In order to enhance food security, food safety and food access; 
improve nutrition and health; promote cultural, ecological and 
economic diversity; and accelerate the transition from an economy 
based on extraction and consumption to an economy based on 
preservation and restoration, we do hereby affirm the following 
Principles:

I. We must bring money back down to earth.

II. There is such a thing as money that is too fast, companies that 
are too big, finance that is too complex. Therefore, we must slow our 
money down -- not all of it, of course, but enough to matter.

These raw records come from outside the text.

Estimates, from a fitted model

# ML-estimated band gap energy [eV]; ML-estimated point of fusion [kelvin]
Bi2O7Pb2 = 1.81 1281
MgCd2N2 = 1.09 1353
BCuSe2 = 3.01 1201
LaAgZn0.99Cd0.01Sb2 = 0.20 1268
FK3O4Te = 4.33 1180
Sr1.9Ca0.1BaTeO6 = 4.09 2189
EuHfS3 = 1.22 1842
Na2Zn0.9Mg0.1Ge2S6 = 3.04 930
AlAsTeZn (space group R3m) = 2.16 1571
CdGe2OS6Sr2 = 3.22 1269
BaLaO2I = 4.54 1897
Sr3Sb = 0.55 1438
Na2AgSb0.98Pr0.02S3 = 2.14 801
CuCl1.92F0.08 = 2.33 591
Ga0.75B0.25N = 3.99 1946
Ca2ErO6Ta (space group Fm-3m) = 4.62 2668
Sr1.8Ca0.2PtO8H8 (space group P2_1/c) = 3.06 865
Hg2LuRbS4 = 2.60 1186
AgBiFe2O5 = 1.85 1357
MgSnP2 = 1.92 1190
CuGa0.56In0.44Se2 = 1.30 1249
As6Dy2P2Zn9 = 0.71 1458
B66Eu = 1.18 2359
ZnSiSrO4 = 5.81 1758
Hf0.95Ga0.05SiTe4 = 0.79 1225
KB(ClO3)4 = 7.21 414
Ba0.05Se2Fe0.95 = 0.87 1291
K2P2Sc2Se6 = 1.69 1118
ORuS = 1.48 1713
AsCaO2Ta = 0.90 1933
IrK2Se3 = 1.09 1088
Cs2S3Sn (space group C2/m) = 3.03 978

III. The 20th Century was the era of Buy Low/Sell High and Wealth 
Now/Philanthropy Later-what one venture capitalist called "the 
largest legal accumulation of wealth in history." The 21st Century 
will be the era of nurture capital, built around principles of 
carrying capacity, care of the commons, sense of place and 
non-violence.

IV. We must learn to invest as if food, farms and fertility mattered. 
We must connect investors to the places where they live, creating 
vital relationships and new sources of capital for small food 
enterprises.

V. Let us celebrate the new generation of entrepreneurs, consumers 
and investors who are showing the way from Making A Killing to Making 
a Living.

VI. Paul Newman said, "I just happen to think that in life we need to 
be a little like the farmer who puts back into the soil what he takes 
out." Recognizing the wisdom of these words, let us begin rebuilding 
our economy from the ground up, asking:

* What would the world be like if we invested 50% of our assets 
within 50 miles of where we live?
* What if there were a new generation of companies that gave away 50% 
of their profits?
* What if there were 50% more organic matter in our soil 50 years from now?